Who we are
Community Connections began in 2006 when then Skillman Foundation program officer Sharnita Johnson conceived of the idea for a grassroots grantmaking program to serve as the civic engagement component of the Good Neighborhoods Program. She contacted veteran grassroots grant maker Sheila Taylor, then Director of Prevention Network in East Lansing, who developed the initial foundation for the Community Connections Grant Program. The design was soon passed on to Lisa Leverette to nurture and grow the program. Since then, the Good Neighborhoods Program has expanded to multiple grantmaking initiatives: the Lower Eastside Grant Program, the Cody Rouge Grant Program, the Workforce Development and Equity Grant Program, the Innovative Educators Grant Program, the Attendance Matters Grant Program, the Hope Starts Here Child-Centric Grant Program, the Youth-Led Action! Grant Program, and the Artist’s Collective.
In total, Community Connections has supported over one thousand innovative projects. Many find it revolutionary that we provide grants to regular folks – our expanding network of hundreds of frontline responders such as grassroots and community groups, teachers, childcare providers, and other public servants.
Residents of the community are the grantmakers. Changemaker community grantmakers meet monthly to award funds. We actively outreach and provide technical assistance to neighborhood groups in order to support a wide variety of applicants. We provide capacity building opportunities to grant reviewers and grantees, keeping them informed and informing others about trends in the field. Grantees convene regularly for networking, collaboration, and resource sharing.
Community Connections is a tool for civic engagement, identifying and supporting resident leadership, and inspiring bottom-up systems change. Continuous learning and evaluation are integrated into the fabric of the program. Problems and solutions are processed through a lens of equity in order to positively impact the most vulnerable.

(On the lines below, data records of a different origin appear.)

Computed values

Within LDA, Sn2SSe [Amm2, #38] (at 0.5 GPa) is found to have a calculated minimum direct band gap of 0.391 eV.
Within PBEsol, BaSrZr2O6 [R3m, #160] (+0.75% biaxial strain in the (0001) plane) is found to have a cell length a of 5.922 angstrom, a c-axis lattice parameter of 14.35 angstrom, a mass per unit volume of 5.752 g/cm3, a mean nearest-neighbour distance of 2.216 angstrom, a minimum distance from Zr to its nearest neighbors of 2.066 angstrom and a longest Zr–neighbour distance in the first coordination sphere of 2.109 angstrom.
Within PBEsol, Hf2GeSiO8 [P3m1, #156] is found to have a conduction-band effective mass of 0.60 m_0.
Within PBEsol, hexagonal close-packed Ni is found to have a cell length a of 2.447 angstrom, a c-axis lattice parameter of 4.014 angstrom, a mass per unit volume of 9.367 g/cm3, a mean nearest-neighbour distance of 2.447 angstrom, a minimum distance from Ni to its nearest neighbors of 2.447 angstrom and a longest Ni–neighbour distance in the first coordination sphere of 2.454 angstrom. Experimentally, Ni (P63/mmc) has a = 2.5, c = 4.09 Å (α, hcp). Experimentally, Ni (Fm-3m) has a density of 8.91 g/cm³ (300 K, bulk).
Within PW91, a sheet of PtSe2 is found to have a calculated minimum direct band gap of 1.525 eV.
ScAl2B3N6 [Amm2, #38] was studied in PBE+D3(BJ), where its cell volume per atom equals 9.3 Å^3/atom.
TaNbMo [P3m1] was studied in PBE, where its electronic density of states near the Fermi level (within about 0.2 eV) equals 0.964 states/eV per atom and its Fermi-surface average of vF equals 4.764 10⁵ m/s.
TiPdSi2 [P21/m, #11] (at 6 GPa) was studied in PBEsol, where its longest Ti–neighbour distance in the first coordination sphere equals 2.697 angstrom and its volume change equals -3.667 %.
Ba2FeTaO6 [Fm-3m] was studied in PBE, where its cell volume per atom equals 13.7 Å^3/atom.
Within PBE+D3(BJ), Ti2Sn2S5Te3 [Pm, #6] (+1.2% biaxial strain in the (001) plane) is found to have a longest Ti–neighbour distance in the first coordination sphere of 2.488 angstrom and an out-of-plane strain normal to (001) of -0.983 %.
Within r2SCAN, TiNbRu2 [P4/mmm, #123] (-2.25% uniaxial strain along [110]) is found to have an electronic density of states near the Fermi level (within about 0.2 eV) of 0.727 states/eV per atom, a Fermi-surface average of vF of 3.760 10⁵ m/s, a total energy per atom referenced to zero strain of 6.035 meV per atom and a uniaxial normal stress (compression negative) of -5.348 GPa.
Co2PdPt [P21/m, #11] was studied in WC, where its electronic density of states near the Fermi level (within about 0.2 eV) equals 1.080 states/eV per atom, its spin polarisation of the electronic states near the Fermi level equals -66.99 % and its largest on-site spin moment equals 1.890 μ_B.
Within PBEsol, Hf4WSi5 [R-3m, #166] (at 3 GPa) is found to have a cell volume per atom of 17.5 Å^3/atom.
Within PET-OMAD-S (machine-learned potential), MnP-type NiSi (+2.4% biaxial strain in the (100) plane) is found to have a cell volume per atom of 12.1 Å^3/atom. When unstrained NiSi (Pnma) is measured, the volume is 12.10 Å³/atom (diffraction).
Ru2FePb [Fm-3m, #225] was studied in r2SCAN, where its magnetic moment per atom equals 1.10 μB per atom.
Within LAK, SrFeCO2 [P4/mmm, #123] is found to have a magnetic moment per atom of 0.37 μB per atom.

Task: estimate the r2SCAN+rVV10 result for Li2SnF6 in P-31m.
Answer: maximum eigenvalue of the hole effective-mass tensor 16.98 m_e, splitting between the top two valence bands at the VBM 0.20 eV, minimum interband spacing to the next-higher band over near-edge electron states 5.00 eV and closest approach in energy of the top valence band to the next lower band around the VBM 0.00 eV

CuNbO3F [No. 2] by r²SCAN+U -> maximum atomic magnetic moment μ_max 0.75 Bohr magnetons, magnetization 0.00 T, magnetic energy difference ΔE = E_other − EFM (lowest-energy other order) -5 meV per magnetic atom
NpPt2Zn4 [No. 136] by r2SCAN (remark: the magnetic order is undecided) -> maximum atomic magnetic moment μ_max 3.72 Bohr magnetons, magnetization 0.40 T, unsigned degree of spin polarisation at EF 13 %, magnetic energy difference ΔE = E_other − EFM (lowest-energy other order) 2 meV per magnetic atom
Rb8Li8Mg7VO16 [No. 1] by r2SCAN -> maximum atomic magnetic moment μ_max 1.66 Bohr magnetons, magnetization 0.00 T, magnetic energy difference ΔE = E_other − EFM (lowest-energy other order) -3 meV per magnetic atom
PbMnTeO6 [P312] by r²SCAN+U -> maximum atomic magnetic moment μ_max 2.63 Bohr magnetons, magnetization 0.00 T, magnetic energy difference ΔE = E_other − EFM (lowest-energy other order) -4 meV per magnetic atom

diamond cubic Si (Fd-3m), Sn on Si's site, neutral; r2SCAN; tin–silicon distance for the 4 closest silicon neighbors: 2.53 Å; Sn–Si bond-stretching force constant (4 nearest Si neighbours): 8.0 eV/Å²
pristine (111) facet of Cu, ordered monolayer of the carboxylic acid C13H10O2 (R-COOH → RCOO* + ½ H2, R = biphenyl-4-yl), coverage 4.55 molecules nm⁻², 2 per surface cell; BEEF-vdW on rev-vdW-DF2 geometries (remark: not checked against measurements); reaction energy per molecule relative to the uncoated surface and gas-phase molecules (negative = favorable): -0.94 eV; work function of the surface without the monolayer: 4.99 eV
rock salt Al0.83Sc0.17N with Y on 16.7% of the cation sites, stress-free, one quasi-random Al32Sc8Y8N48 cell; r2SCAN+rVV10; effective coordination number of N: 5.4; average first-shell bond length of N: 2.110 Å
perovskite BaTiO3 with 1 Ca for Ti and 1 O vacancy in 8 formula units, lowest arrangement found, stress-free, space group P1, pseudocubic axes a ≤ b ≤ c, single domain at 0 K and fixed strain; PBEsol (remark: the same calculation in r2SCAN+rVV10 missed its lab check; a lower form of the perovskite cell exists; a very soft mode makes the permittivity uncertain along one axis; functionals give different space groups; the cell is polar, so this may be a frozen ferroelectric's response); min. principal dielectric constant (static): 22.8; intermediate principal component of the diagonalized static dielectric tensor: 26.3; static dielectric constant εs (largest principal component): 292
Calculated properties

Task: estimate the DFT-r2SCAN result for Sr6ScGa(BO3)6 [#148].
Answer: shear modulus 52.5 GPa, Young's modulus 134 GPa, Poisson ratio 0.27, density 4.33 g/cm³, hydrostatic bulk modulus 95.4 GPa and universal anisotropy index 0.36

Task: estimate the DFT-r2SCAN result for Ca2BiRhO6 [#14].
Answer: shear modulus 65.1 GPa, Young's modulus 170 GPa, Poisson ratio 0.31, density 6.49 g/cm³, hydrostatic bulk modulus 147 GPa and universal anisotropy index 0.32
{"compound": "CoAlSi", "space_group": "F-43m", "method": "r2SCAN", "net magnetization [μB per atom]": 0.00}
{"compound": "KLiMoO4", "space_group": "P1", "method": "r2SCAN", "net magnetization [μB per atom]": 0.00}
{"compound": "Rb3(N3)Cl2", "space_group": "C2/m", "method": "r2SCAN", "net magnetization [μB per atom]": 0.00}
{"compound": "AsSeI", "space_group": "Pna21", "method": "r2SCAN+rVV10", "net magnetization [μB per atom]": 0.00}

delafossite CuAlO2 (R-3m) was studied in r2SCAN+U, where its formation energy equals -2.4 eV/atom. ruthenium niobium oxide (RuNbO₄) (C2/m, #12) was studied in DFT (r2SCAN), where its formation energy equals -2.1 eV/atom. Within strained cells' levels (r2SCAN, without spin-orbit coupling), sodium zinc sulfide (Na₂ZnS₂) (Ibam, #72) is found to have an electrons' deformation potential of 3.1 eV. intermetallic YTi₂Fe₉ (P4/mbm, #127) was studied in DFT (r2SCAN), where its shear modulus equals 74 GPa and its Young's modulus equals 187 GPa.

Computed values

aqueous-phase ligand exchange equilibrium [Ga(H2O)6]³⁺ + N2H4 ⇄ [Ga(N2H5)(OH)(H2O)4]³⁺ + H2O, ligand, in any protonation state: hydrazine; DLPNO-CCSD(T)/CBS//B3LYP-D4 plus ωB97M-V/SMD solvation with no outer waters (remark: the same calculation in ωB97M-V/SMD missed its lab check; the method's mean absolute error on like measurements is 9.5 log units); log10 of the complex formation constant at 25 °C 8.0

Leaders in our network demonstrate first-hand how resourcing dreams for an equitable future can unleash talent and possibilities far exceeding the investment. These programs recognize and respond to the reality that marginalized and oppressed communities have been denied monetary resources, training and education, and access to power and decision-making.
We would like to express sincere gratitude to the Kresge Foundation, the Skillman Foundation, the United Way for Southeastern MIchigan, and the W.K. Kellogg Foundation for their support and partnership in this important work.